Learning Journal

Wednesday, March 16, 2005

 

Learning Journal 21: Press 'send' to transmit

A main issue on my course, one that often comes up within my peer group of practising trainee teachers, is that of transmission teaching. The teacher as a beacon emitting morse code, telegraph wires of communication tentacling out to caress each learner, learners receiving electronically. Or, as is more often the case, beeping an SOS and falling down the stairs like toy robot.
Is this what teaching has been reduced to? Everything we seem to do, every single task, appears to relate to either the tranmission of or testing for a chunk of knowledge. A group discussion might seem to be perfectly educational, but really it is a form of assessment, rather than something designed to improve the learner. All sorts of tasks might seem clever and pretty, but really not be all that educational. It all comes down to lecturing, questioning, consolidating. Perhaps we need to inspire a critical pedagogy, something radically different, to counter this.

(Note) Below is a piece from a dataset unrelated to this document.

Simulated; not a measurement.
{"formula": "Pb(OH)Br", "space_group": "Pnma", "property": "relaxed structure and formation energy", "method": {"name": "r²SCAN", "program": "dft", "known_error": "On oxides and halides in our tests, it missed measured formation enthalpies by 0.07 eV per atom and volumes by 1% on average. Its competing phases and elements may have used any of our builds. Put on one zero, their energies agreed within 0.13 meV per atom in nine of ten, but about one magnetic run in fifty ended in another state."}, "notes": ["A learned potential took the relaxation's first steps, and DFT finished it. No distortion of lower symmetry was looked for, except any that an order of spins or orbitals brings, so the crystal may be unstable against one.", "The values with spin–orbit coupling rest on a further run, with no atom moved. All the others leave it out. In our tests on four compounds of Pb, formation energies lay 0.12 eV per atom below measured enthalpies on average without the coupling, and 0.03 below with it.", "The hull is built from a list of measured and predicted phases of these elements, in the same method. Most of those were relaxed by a learned potential and then loosely by DFT, which in a few left the potential's cell as it was.", "Without spin–orbit coupling, which lowers free atoms of Tl, Pb, Bi and Po, the cohesive energy is too high.", "The formation energy leaves out zero-point energy, which matters with so much hydrogen.", "The formation energy is relative to fcc Pb, O₂ molecules, H₂ molecules and solid Br₂.", "Our list of phases has no other structure of this formula, so none was compared.", "The gap in r²SCAN is typically 20 to 30% too narrow, by our tests.", "With spin–orbit coupling a gap in r²SCAN is usually too narrow, so it needn't be nearer the real one than the gap without."], "structure": {"cell": {"a": 7.447, "b": 4.11, "c": 10.078}, "sites": [["Pb", "4c", 0.1954, 0.25, 0.0822], ["O", "4c", 0.3794, 0.25, 0.4612], ["H", "4c", 0.3018, 0.25, 0.3842], ["Br", "4c", 0.4418, 0.25, 0.8187]], "relaxed_in": "r²SCAN", "before_relaxation": {"source": "a calculated one from the Materials Project", "space_group": "Pnma", "cell": {"a": 7.505, "b": 4.149, "c": 10.179}, "sites": [["Pb", "4c", 0.1956, 0.25, 0.0842], ["O", "4c", 0.3777, 0.25, 0.4617], ["H", "4c", 0.2981, 0.25, 0.3858], ["Br", "4c", 0.4456, 0.25, 0.8202]]}}, "values": {"formation_energy_eV_per_atom": -1.179, "energy_above_hull_meV_per_atom": 0, "cohesive_energy_eV_per_atom": 3.51, "band_gap_eV": 3.61, "gap_is_direct": false, "least_direct_gap_eV": 3.65, "density_g_per_cm3": 6.55, "volume_Å3_per_atom": 19.28, "magnetic_order": "none", "formation_energy_with_spin_orbit_eV_per_atom": -1.1, "band_gap_with_spin_orbit_eV": 3.25, "least_direct_gap_with_spin_orbit_eV": 3.27, "dimensions_of_bonding": 3, "is_polar": false, "nearest_neighbours_Å": {"O–H": 0.97, "Pb–O": 2.39, "H–Br": 2.82}, "neighbours": {"Pb": "3 O (1 at 2.39 and 2 at 2.45 Å) and 5 Br (1 at 3.23, 2 at 3.31 and 2 at 3.54 Å) [PbO₃Br₅ square antiprism]", "O": "1 H at 0.97 Å and 3 Pb (1 at 2.39 and 2 at 2.45 Å)", "H": "1 O at 0.97 Å, facing 2 Br at 2.82 Å (O–H···Br 125°)", "Br": "2 H at 2.82 Å (bonded to other atoms) and 5 Pb (1 at 3.23, 2 at 3.31 and 2 at 3.54 Å)"}, "shortest_distances_of_other_pairs_Å": {"Pb–Pb": 3.93}, "lowest_mixture_of_other_formulas": [{"formula": "Pb9O4Br10", "space_group": "P4/n", "share_of_atoms": 0.479, "formation_energy_eV_per_atom": -1.187, "structure_is_from": "the Materials Project"}, {"formula": "H2O", "space_group": "Cmc2_1", "share_of_atoms": 0.375, "formation_energy_eV_per_atom": -1.045, "structure_is_from": "the Materials Project"}, {"formula": "Pb3O2Br2", "space_group": "Pnma", "share_of_atoms": 0.146, "formation_energy_eV_per_atom": -1.254, "structure_is_from": "the Materials Project"}], "energy_above_that_mixture_meV_per_atom": -35}, "measured": ["Measured: density 6.721 g/cm³ (rhombic (laurionite-type, bromolaurionite), single crystal, 292 K, printed as specific gravity)."], "notes_on_the_results": {"notes": ["Through its 3 O and 5 Br, Pb shares faces with 2 Pb, edges with 6 Pb, and corners with 8 Pb.", "The relaxed crystal is itself among the listed phases, one from the Materials Project, and the Materials Project or the COD lists a sample in its space group.", "No moments survive from a start with parallel spins.", "The band gap is indirect, from a point near k = (0.17, 0, 0) to a point near k = (0.33, 0, 0). At their nearest, the two edges' k-points lie 0.14 Å⁻¹ apart. The least direct gap lies at a point near k = (0.25, 0, 0). Here k is in the reciprocal axes of the conventional cell."]}, "run_times": {"relaxation_and_ground_state": ["r²SCAN single point, 2 runs (16 atoms): 7 s (24 k-points) and 14 s (36 k-points, spin-polarised) on 4 vCPUs (AMD EPYC).", "r²SCAN relaxation (16 atoms, 36 k-points, 6 steps): 14 s on 4 vCPUs (AMD EPYC).", "r²SCAN relaxation (16 atoms, 120 k-points, 2 steps): 6 s on 16 vCPUs (AMD EPYC).", "r²SCAN single point with band energies (16 atoms, 36 k-points, bands at 67 k-points): 7 s on 16 vCPUs (AMD EPYC).", "r²SCAN single point with band energies, 2 runs (16 atoms, 36 k-points): 9 s (bands at 7 k-points) and 12 s (bands at 19 k-points) on 4 vCPUs (AMD EPYC).", "r²SCAN+SOC single point with band energies, 2 runs (16 atoms, 24 k-points): 8 s (bands at 17 k-points) and 10 s (with a search for the band edges over many further k-points) on 16 vCPUs (AMD EPYC).", "Together these used 12 vCPU-minutes."]}}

I dearly wish that it were different. That there was the scope within the syllabus to allow for true differentiation - the addressing of each individual students' interests and needs. What about being able to choose three topics to be examined on, say out of a dozen or so, and then being able to find resources to complete coursework on the issues and learn through doing and intrinsic motivation? What if we gave the students that power? "Ah," some might argue, "but then the students won't know what they are supposed to." Supposed to? What is a psychology student supposed to know? Methods are evidently important, but the two sides of Quantitative and Qualitative are pitted against each other in a political imbroglio, making a technicist assumption of what should be most important not at all value free. There are general debates within the field, sure, but currently these are taught as somehow floating above and free of course content! The nature/nurture debate, problems of ethics, the question of whether psychology is a science... embed them in the work, ask the students to consider these as they pursue areas of interest, and I believe they will be learned.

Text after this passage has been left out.